Sparkling wine is usually made from one, two or three of the traditional French varieties - Pinot Noir, Chardonnay and Pinot Meunier.
Sparkling Rose, where some of the black-skinned grapes remain in contact with the juice to add colour and flavour, is also popular.
Sparkling wine is made in several ways. The Champagne method of making sparkling is called Méthode Champenoise. Under EU laws, if this method is used outside of Champagne controls, it’s called méthode traditionnelle or ‘traditional method’.
Sparkling wines range from dry to sweet, and include Extra Brut, Brut, Extra Dry, Sec, Demi-sec and Doux. Sparkling can be can be dry, crisp, creamy, delicate, elegant, fruity, display minerality, and be full or medium bodied. Descriptors include ripe pear, apple, biscuit, brioche, citrus, mushrooms, strawberry, straw, herbs and almonds
Pairing with food
Sparkling wine is often served as an aperitif (an alcoholic beverage usually served before a meal to stimulate the appetite). Food matches for this ritual could include smoked salmon canapé, topped crostini, savoury croissants, olives, prosciutto and buffalo mozzarella. And of course, Champagne and oysters are a favourite. For your Champagne breakfast try scrambled eggs, jam danishes and fresh fruit. Sparkling pairs well with fish, crab, crayfish and delicate shellfish. Duck and salmon can work well, as can the sweet, salty, spicy qualities of Thai food. With cheeses, go for hard aged varieties like aged Gouda, Parmesan and Cheddar. Choose a dessert that isn't very sweet, such as berries, shortbread, angel food cake or tart, lemony desserts.
Notable regions for Sparkling Wine
France - Reims and Epernay are two regions that are world-renowned for their Champagne. Only bottles produced here can legally carry the region’s name.

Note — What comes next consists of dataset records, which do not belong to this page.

First-principles data

InAg2YO4 (P-3m1)
functional: r²SCAN
rms displacement along one axis at 0 K (Ag): 0.048 Å
rms displacement along one axis at 0 K (Y): 0.038 Å
rms displacement along one axis at 0 K (In): 0.034 Å
rms displacement along one axis at 0 K (O): 0.055 Å

V2MgO4 (Cm)
functional: r2SCAN+U
rms displacement along one axis at 0 K (Mg): 0.048 Å
rms displacement along one axis at 0 K (V): 0.038 Å
rms displacement along one axis at 0 K (O): 0.053 Å

zinc-blende InAs (F-43m)
functional: r2SCAN+rVV10
rms displacement along one axis at 0 K (In): 0.042 Å
rms displacement along one axis at 0 K (As): 0.043 Å

ZnSr2AsP (Cmc21)
functional: r2SCAN+rVV10
rms displacement along one axis at 0 K (Sr): 0.043 Å
rms displacement along one axis at 0 K (Zn): 0.050 Å
rms displacement along one axis at 0 K (As): 0.042 Å
rms displacement along one axis at 0 K (P): 0.052 Å

Ir4Ca3Ge4 (I-43m)
functional: r²SCAN
rms displacement along one axis at 0 K (Ca): 0.062 Å
rms displacement along one axis at 0 K (Ir): 0.030 Å
rms displacement along one axis at 0 K (Ge): 0.040 Å

half-Heusler IrTiAs (F-43m)
functional: r²SCAN
rms displacement along one axis at 0 K (Ti): 0.038 Å
rms displacement along one axis at 0 K (Ir): 0.028 Å
rms displacement along one axis at 0 K (As): 0.036 Å

Sr10MgRu4O20 (I4/m)
functional: r²SCAN
rms displacement along one axis at 0 K (Sr): 0.040 Å
rms displacement along one axis at 0 K (Mg): 0.047 Å
rms displacement along one axis at 0 K (Ru): 0.029 Å
rms displacement along one axis at 0 K (O): 0.060 Å

TlMnF4 (C2/c)
functional: r2SCAN+U
rms displacement along one axis at 0 K (Tl): 0.046 Å
rms displacement along one axis at 0 K (Mn): 0.042 Å
rms displacement along one axis at 0 K (F): 0.071 Å

VScLa2O6 (P21/c)
functional: r2SCAN+U
rms displacement along one axis at 0 K (La): 0.034 Å
rms displacement along one axis at 0 K (Sc): 0.038 Å
rms displacement along one axis at 0 K (V): 0.036 Å
rms displacement along one axis at 0 K (O): 0.058 Å

GdInO3 (Pnma)
functional: r²SCAN
rms displacement along one axis at 0 K (Gd): 0.033 Å
rms displacement along one axis at 0 K (In): 0.032 Å
rms displacement along one axis at 0 K (O): 0.059 Å

Ti2MnSr3O9 (P-3m1)
functional: r2SCAN+U
rms displacement along one axis at 0 K (Sr): 0.040 Å
rms displacement along one axis at 0 K (Mn): 0.033 Å
rms displacement along one axis at 0 K (Ti): 0.037 Å
rms displacement along one axis at 0 K (O): 0.058 Å

PtP2 (Pnnm)
functional: r²SCAN
rms displacement along one axis at 0 K (Pt): 0.025 Å
rms displacement along one axis at 0 K (P): 0.040 Å

Ga12FeY4 (Im-3m)
functional: r²SCAN
rms displacement along one axis at 0 K (Y): 0.039 Å
rms displacement along one axis at 0 K (Fe): 0.043 Å
rms displacement along one axis at 0 K (Ga): 0.045 Å

GaPd2Hf2Sb (I-42d)
functional: r²SCAN
rms displacement along one axis at 0 K (Hf): 0.030 Å
rms displacement along one axis at 0 K (Pd): 0.034 Å
rms displacement along one axis at 0 K (Ga): 0.041 Å
rms displacement along one axis at 0 K (Sb): 0.033 Å

BaCdSbF (P4/nmm)
functional: r2SCAN+rVV10
rms displacement along one axis at 0 K (Ba): 0.040 Å
rms displacement along one axis at 0 K (Cd): 0.045 Å
rms displacement along one axis at 0 K (Sb): 0.041 Å
rms displacement along one axis at 0 K (F): 0.068 Å

IrCrZnO6 (P42nm)
functional: r²SCAN
rms displacement along one axis at 0 K (Zn): 0.040 Å
rms displacement along one axis at 0 K (Cr): 0.037 Å
rms displacement along one axis at 0 K (Ir): 0.025 Å
rms displacement along one axis at 0 K (O): 0.053 Å

BaZnBe2B2O6F2 (P-3)
functional: r²SCAN
rms displacement along one axis at 0 K (Ba): 0.037 Å
rms displacement along one axis at 0 K (Zn): 0.041 Å
rms displacement along one axis at 0 K (Be): 0.058 Å
rms displacement along one axis at 0 K (B): 0.051 Å
rms displacement along one axis at 0 K (O): 0.055 Å
rms displacement along one axis at 0 K (F): 0.059 Å

Cr2MgS4 (Fd-3m)
functional: r²SCAN
rms displacement along one axis at 0 K (Mg): 0.056 Å
rms displacement along one axis at 0 K (Cr): 0.041 Å
rms displacement along one axis at 0 K (S): 0.049 Å

AgSr2SbO6 (P21/c)
functional: r²SCAN
rms displacement along one axis at 0 K (Ag): 0.033 Å
rms displacement along one axis at 0 K (Sr): 0.041 Å
rms displacement along one axis at 0 K (Sb): 0.030 Å
rms displacement along one axis at 0 K (O): 0.059 Å

GaV3C2 (P63/mmc)
functional: r²SCAN
rms displacement along one axis at 0 K (V): 0.036 Å
rms displacement along one axis at 0 K (Ga): 0.041 Å
rms displacement along one axis at 0 K (C): 0.049 Å

YNi2SbO6 (R3)
functional: r2SCAN+U
rms displacement along one axis at 0 K (Y): 0.035 Å
rms displacement along one axis at 0 K (Ni): 0.039 Å
rms displacement along one axis at 0 K (Sb): 0.028 Å
rms displacement along one axis at 0 K (O): 0.053 Å

scheelite-type MoEuO4
functional: r²SCAN
rms displacement along one axis at 0 K (Eu): 0.034 Å
rms displacement along one axis at 0 K (Mo): 0.035 Å
rms displacement along one axis at 0 K (O): 0.062 Å

PdNi7Si8 (P-1)
functional: r²SCAN
rms displacement along one axis at 0 K (Ni): 0.040 Å
rms displacement along one axis at 0 K (Pd): 0.034 Å
rms displacement along one axis at 0 K (Si): 0.047 Å

Cr2AlC (R3m)
functional: r²SCAN
rms displacement along one axis at 0 K (Cr): 0.036 Å
rms displacement along one axis at 0 K (Al): 0.049 Å
rms displacement along one axis at 0 K (C): 0.051 Å

AgCs2Cl3 (Pnma)
functional: r2SCAN+rVV10
rms displacement along one axis at 0 K (Cs): 0.050 Å
rms displacement along one axis at 0 K (Ag): 0.056 Å
rms displacement along one axis at 0 K (Cl): 0.067 Å

PbSeO4 (P21/c)
functional: r²SCAN
rms displacement along one axis at 0 K (Pb): 0.038 Å
rms displacement along one axis at 0 K (Se): 0.039 Å
rms displacement along one axis at 0 K (O): 0.069 Å

BaTe3 (P-421m)
functional: r2SCAN+rVV10
rms displacement along one axis at 0 K (Ba): 0.045 Å
rms displacement along one axis at 0 K (Te): 0.043 Å

NiSiTe (Pca21)
functional: r²SCAN
rms displacement along one axis at 0 K (Ni): 0.039 Å
rms displacement along one axis at 0 K (Si): 0.051 Å
rms displacement along one axis at 0 K (Te): 0.033 Å

Li4Ca(BO3)2 (Pnnm)
functional: r²SCAN
rms displacement along one axis at 0 K (Li): 0.083 Å
rms displacement along one axis at 0 K (Ca): 0.048 Å
rms displacement along one axis at 0 K (B): 0.054 Å
rms displacement along one axis at 0 K (O): 0.059 Å

YBi2O4Cl (P4/mmm)
functional: r²SCAN
rms displacement along one axis at 0 K (Y): 0.036 Å
rms displacement along one axis at 0 K (Bi): 0.030 Å
rms displacement along one axis at 0 K (O): 0.056 Å
rms displacement along one axis at 0 K (Cl): 0.065 Å

SnAu (Pnma)
functional: r²SCAN
rms displacement along one axis at 0 K (Au): 0.039 Å
rms displacement along one axis at 0 K (Sn): 0.044 Å

matsubaraite (Ti5Sr4Si4O22) (C2/m)
functional: r²SCAN
rms displacement along one axis at 0 K (Sr): 0.041 Å
rms displacement along one axis at 0 K (Ti): 0.040 Å
rms displacement along one axis at 0 K (Si): 0.040 Å
rms displacement along one axis at 0 K (O): 0.056 Å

New Zealand - New Zealand produces many sparkling wines in the méthode traditionnelle. They are generally high quality yet affordable. Characters include fruit flavours and fresh acidity with nutty, biscuity notes.
Marlborough - Marlborough produces the bulk of New Zealand sparkling. The cool climate produces wines of elegance and structure with crisp acidity. The suitability of the Marlborough terroir and success of the wines produced has attracted investment from large Champagne producers, particularly Deutz and Moet & Chandon.

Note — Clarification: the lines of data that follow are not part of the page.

Q: What does HSE06 on r2SCAN geometries give for an In atom (bonded to 5 O; 3.61 Å from the defect) at interstitial H (charge +1; as a hydroxyl; nearest metals Ga at 2.5 Å, Zn at 2.5 Å, Zn at 2.9 Å, In at 3.1 Å and In at 3.4 Å) in a-InGaZnO$_4$ (low density, 5.24 g/cc) (remark: such values missed their lab check, which had only other elements; a learned potential made the glass)?
A: The C_Q (e²qQ/h) of ¹¹⁵In is -232 MHz.

Q: What does r2SCAN give for an In atom (bonded to 6 O at 2.09 to 2.61 Å) in In-Ga-Zn oxide (amorphous, 2:1:1 metal atomic ratio) (pristine, quenched model 2) (remark: such values missed their lab check, which had only other elements; a learned potential made the glass)?
A: The C_Q (e²qQ/h) of ¹¹⁵In is 157 MHz and the electric field gradient asymmetry parameter is 0.25.

Task: estimate the HSE06 on r2SCAN geometries result for an In atom (bonded to 6 O; 3.76 Å from the defect) at an O vacancy (charge 0; the missing O was bonded to 3 In; nearest metals In at 1.7 Å, In at 2.0 Å, In at 2.1 Å, In at 3.7 Å and In at 3.7 Å) in indium gallium oxide (amorphous, 3 In per 1 Ga) (remark: such values missed their lab check, which had only other elements; a learned potential made the glass; the structure isn't a minimum in HSE06; it may ionize in a larger cell).
Answer: C_Q (e²qQ/h) of ¹¹⁵In 185 MHz

Task: estimate the LAK on r2SCAN geometries result for an In atom (bonded to 5 O at 2.06 to 2.61 Å) in In-Ga-Zn oxide (amorphous, 4:2:3 metal atomic ratio) (pristine, quenched model 2) (remark: such values missed their lab check, which had only other elements; a learned potential made the glass; the sign means little, as η is near 1).
Answer: C_Q (e²qQ/h) of ¹¹⁵In -137 MHz

Q: What does r2SCAN give for an In atom (bonded to 5 O at 2.09 to 2.16 Å) in In-Ga-Zn oxide (amorphous, 1:1:2 metal atomic ratio) (pristine, quenched model 2) (remark: such values missed their lab check, which had only other elements; a learned potential made the glass)?
A: The C_Q (e²qQ/h) of ¹¹⁵In is -179 MHz and the electric field gradient asymmetry parameter is 0.62.

Task: estimate the LAK on r2SCAN geometries result for an In atom (bonded to 6 O at 2.08 to 2.43 Å) in In-Ga-Zn oxide (amorphous, 5:1:3 metal atomic ratio) (pristine, quenched model 2) (remark: such values missed their lab check, which had only other elements; a learned potential made the glass).
Answer: C_Q (e²qQ/h) of ¹¹⁵In -252 MHz

Q: What does HSE06 on r2SCAN geometries give for an In atom (bonded to 7 O at 2.06 to 2.45 Å) in amorphous In-Ga-Zn oxide (In:Ga:Zn = 3:1:2) (defect-free, quenched sample 1) (remark: such values missed their lab check, which had only other elements; a learned potential made the glass)?
A: The C_Q (e²qQ/h) of ¹¹⁵In is -301 MHz.

Q: What does HSE06 on r2SCAN geometries give for an In atom (bonded to 6 O; to 5 O without the defect; 2.94 Å from the defect) at an O vacancy holding two H (charge +2; as one H on metal and a hydroxyl; the missing O was bonded to 3 In and 1 Zn; nearest metals In at 1.9 Å, In at 2.3 Å, Zn at 2.6 Å, In at 2.8 Å and In at 3.4 Å) in In-Ga-Zn oxide (amorphous, 10:1:1 metal atomic ratio) (remark: such values missed their lab check, which had only other elements; a learned potential made the glass)?
A: The C_Q (e²qQ/h) of ¹¹⁵In is -232 MHz.

Q: What does LAK on r2SCAN geometries give for an In atom (bonded to 5 O at 2.05 to 2.19 Å) in In-Ga-Zn oxide (amorphous, 4:1:1 metal atomic ratio) (pristine, quenched model 3) (remark: such values missed their lab check, which had only other elements; a learned potential made the glass)?
A: The C_Q (e²qQ/h) of ¹¹⁵In is -183 MHz.

Q: What does HSE06 on r2SCAN geometries give for an In atom (bonded to 6 O at 2.06 to 2.34 Å) in amorphous In$_2$O$_3$ (pristine, quenched model 3) (remark: such values missed their lab check, which had only other elements; a learned potential made the glass)?
A: The C_Q (e²qQ/h) of ¹¹⁵In is 215 MHz.

Task: estimate the HSE06 on r2SCAN geometries result for an In atom (bonded to 5 O; 3.63 Å from the defect) at an O vacancy holding one H (charge -1; as H on metal; the missing O was bonded to 4 In; nearest metals In at 1.9 Å, In at 2.1 Å, In at 2.3 Å, In at 2.6 Å and Zn at 3.1 Å) in indium zinc oxide (amorphous, 1 In per 1 Zn) (remark: such values missed their lab check, which had only other elements; a learned potential made the glass; it may ionize in a larger cell; metals trap two of the electrons, and in HSE06 such forms are almost never as stable as charge +1).
Answer: C_Q (e²qQ/h) of ¹¹⁵In 201 MHz

Task: estimate the HSE06 on r2SCAN geometries result for an In atom (bonded to 5 O; 3.51 Å from the defect) at an O vacancy holding two H (charge +2; as one H on metal and a hydroxyl; the missing O was bonded to 4 In; nearest metals In at 2.1 Å, In at 2.2 Å, In at 2.7 Å, In at 3.1 Å and In at 3.5 Å) in amorphous In-Zn oxide (In:Zn = 2:1) (remark: such values missed their lab check, which had only other elements; a learned potential made the glass).
Answer: C_Q (e²qQ/h) of ¹¹⁵In 355 MHz

Task: estimate the r2SCAN result for an In atom (bonded to 5 O; to 4 O without the defect; 3.33 Å from the defect) at an O vacancy holding one H (charge -1; as H on metal; the missing O was bonded to 1 In, 1 Ga and 1 Zn; nearest metals Ga at 1.6 Å, In at 2.2 Å, Zn at 2.9 Å, In at 3.3 Å and In at 3.5 Å) in In-Ga-Zn oxide (amorphous, 5:1:6 metal atomic ratio) (remark: such values missed their lab check, which had only other elements; a learned potential made the glass; it may ionize in a larger cell; metals trap two of the electrons, and in HSE06 such forms are almost never as stable as charge +1).
Answer: C_Q (e²qQ/h) of ¹¹⁵In -278 MHz and electric field gradient asymmetry parameter 0.77

Q: What does HSE06 on r2SCAN geometries give for an In atom (bonded to 6 O; 3.07 Å from the defect) at interstitial H (charge +1; as a hydroxyl; nearest metals Ga at 2.4 Å, In at 2.6 Å, In at 2.9 Å, In at 2.9 Å and In at 3.1 Å) in In-Ga-Zn oxide (amorphous, 3:2:1 metal atomic ratio) (remark: such values missed their lab check, which had only other elements; a learned potential made the glass; includes a lasting rearrangement of the glass)?
A: The C_Q (e²qQ/h) of ¹¹⁵In is 306 MHz.

Q: What does LAK on r2SCAN geometries give for an In atom (bonded to 6 O at 2.07 to 2.25 Å) in In-Ga-Zn oxide (amorphous, 2:2:1 metal atomic ratio) (pristine, quenched model 7) (remark: such values missed their lab check, which had only other elements; a learned potential made the glass)?
A: The C_Q (e²qQ/h) of ¹¹⁵In is -141 MHz.

Q: What does r2SCAN give for an In atom (bonded to 5 O at 2.09 to 2.31 Å) in amorphous In-Ga oxide (In:Ga = 1:1) (defect-free, quenched sample 2) (remark: such values missed their lab check, which had only other elements; a learned potential made the glass)?
A: The C_Q (e²qQ/h) of ¹¹⁵In is -223 MHz and the electric field gradient asymmetry parameter is 0.14.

Hawke’s Bay and Gisborne - The area’s temperature climate and high sunshine hours results in richer, weightier examples of quality sparkling wine.
Australia - Australian sparkling wine has come a long way in a short time, with several notable French Champagne houses showing interest. Note - sparkling shiraz is a uniquely Australian style. It’s a full-bodied wine with berry, cherry and spice characters and some sweetness. It’s served slightly chilled, and for many Aussies, Christmas isn’t Christmas without it.

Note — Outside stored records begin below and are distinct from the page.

formula  symmetry  system  method  remark  result  experiment
Au4Pd4Mg  I4/mmm, #139  -  SCAN  -  D(E) averaged from about 0.2 eV below to about 0.2 eV above EF 0.428 states/eV per atom  -
B2Sb3N4P  I-4m2  -  LDA  -  D(E) averaged from about 0.2 eV below to about 0.2 eV above EF 0.233 states/eV per atom  -
Sn2SiGe2  R3m  -  revTPSS  -  D(E) averaged from about 0.2 eV below to about 0.2 eV above EF 0.119 states/eV per atom  -
FeTaAs  P-62m, #189  -  r²SCAN  doubtful: it relaxed to a cell whose proportions differ from the given one's by over 8%  D(E) averaged from about 0.2 eV below to about 0.2 eV above EF 0.372 states/eV per atom; DOS spin polarization near EF 20.87 %; G_VRH 80.52 GPa; VRH-averaged elastic modulus E 212.9 GPa; elastic constant C11 273.8 GPa; elastic constant C12 140.2 GPa  -
germanium carbide  P2_1/m, #11  at 2.5 GPa  LDA  -  D(E) averaged from about 0.2 eV below to about 0.2 eV above EF 0.135 states/eV per atom  -
bismuth manganite  R3m, #160  -  r²SCAN  -  D(E) averaged from about 0.2 eV below to about 0.2 eV above EF 0.121 states/eV per atom; DOS spin polarization near EF 100 %; maximum atom-resolved spin moment 3.796 μB  BiMnO3 (monoclinic perovskite, C2): ordered moment = 3.2 μB (for Mn, 20 K, neutron powder diffraction)
PtNbTiSi3  Amm2, #38  -  vdW-DF3-opt1  -  D(E) averaged from about 0.2 eV below to about 0.2 eV above EF 0.486 states/eV per atom  -
Al2Mn3PdZr2  P3m1, #156  FM ordering  PBEsol  -  D(E) averaged from about 0.2 eV below to about 0.2 eV above EF 1.053 states/eV per atom; DOS spin polarization near EF -28.26 %; maximum atom-resolved spin moment 2.925 μB  -
CSi7  P-4m2, #115  -  LDA  -  D(E) averaged from about 0.2 eV below to about 0.2 eV above EF 0.046 states/eV per atom  -
AgCu2Sn4  C2/m  on the lattice of NiCu2Sn4  PBEsol  -  D(E) averaged from about 0.2 eV below to about 0.2 eV above EF 0.342 states/eV per atom  -
Ag3Cu5  Cm  on the lattice of Ag3Al5  HISS  -  D(E) averaged from about 0.2 eV below to about 0.2 eV above EF 0.234 states/eV per atom  -
W7Si  I4/mmm, #139  lattice fixed to that of Ta7Si  PBEsol  -  D(E) averaged from about 0.2 eV below to about 0.2 eV above EF 0.554 states/eV per atom  -
PbHgAg2S2Te2  C2, #5  -2% [010] uniaxial strain  r²SCAN  -  D(E) averaged from about 0.2 eV below to about 0.2 eV above EF 0.157 states/eV per atom; E_strained − E_unstrained 0.673 meV/atom; uniaxial stress (+ tensile, − compressive) -0.345 GPa  -
Pd3AuY2  P4mm, #99  +1% [100] uniaxial strain  BEEF-vdW  doubtful  D(E) averaged from about 0.2 eV below to about 0.2 eV above EF 0.421 states/eV per atom  -
AlAuTi2  I4/mmm, #139  -  LDA  -  D(E) averaged from about 0.2 eV below to about 0.2 eV above EF 1.239 states/eV per atom; average band velocity magnitude at EF 3.052 10⁵ m/s  -
NbZrBa2O6  P4/mmm, #123  -  r²SCAN  -  D(E) averaged from about 0.2 eV below to about 0.2 eV above EF 0.263 states/eV per atom  -
MnP-type molybdenum monoarsenide  -  (001)-plane biaxial strain: +2%  PBEsol  -  D(E) averaged from about 0.2 eV below to about 0.2 eV above EF 0.597 states/eV per atom; E_strained − E_unstrained 9.978 meV/atom; ⟨σ∥⟩ (tension positive) 4.685 GPa  -
NbTaTiN3  P3m1, #156  -  LAK  -  D(E) averaged from about 0.2 eV below to about 0.2 eV above EF 0.444 states/eV per atom  -
indium bismuthide  P-6m2, #187  -1% [0001] uniaxial strain  HSE06  doubtful: the k-mesh, or the interpolation on it, may be too coarse  D(E) averaged from about 0.2 eV below to about 0.2 eV above EF 0.450 states/eV per atom  -
Ti5VTa4  P4/mmm, #123  lattice fixed to that of Ta4VMn5  BEEF-vdW  -  D(E) averaged from about 0.2 eV below to about 0.2 eV above EF 1.521 states/eV per atom  -
L12 Rh3V  -  -  M06-SX  -  D(E) averaged from about 0.2 eV below to about 0.2 eV above EF 0.306 states/eV per atom; average band velocity magnitude at EF 8.920 10⁵ m/s  -
Cu2Ag2Ni3  C2/m, #12  -  PBEsol  -  D(E) averaged from about 0.2 eV below to about 0.2 eV above EF 0.846 states/eV per atom; DOS spin polarization near EF -48.44 %; maximum atom-resolved spin moment 0.427 μB  -
ZnPt3La4  Pmm2, #25  -  vdW-DF-cx  -  D(E) averaged from about 0.2 eV below to about 0.2 eV above EF 0.815 states/eV per atom  -
Hf4N  Cmce, #64  -  r²SCAN  -  D(E) averaged from about 0.2 eV below to about 0.2 eV above EF 0.464 states/eV per atom  -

Tasmania, Australia - Tasmania is a centre of Australian sparkling wine production, viewed as Australia’s sparkling capital. Wine commentator James Halliday explains: "the clear majority of the best sparkling wines are now solely sourced from Tasmania”.
Victoria, Australia - In 1986, Moet & Chandon set up production of Domaine Chandon in the Yarra Valley, just outside Melbourne. Altitude and a cool climate make Adelaide Hills the perfect environment for growing Chardonnay and Pinot Noir for crafting top quality Sparkling.
International - Cava comes from Spain. Asti is from the Piedmont area of Italy and is crafted from Muscat fruit. Prosecco comes from Italy’s Veneto region. Lambrusco is Italy’s sparkling red. Sekt is Germany’s bubbly of choice.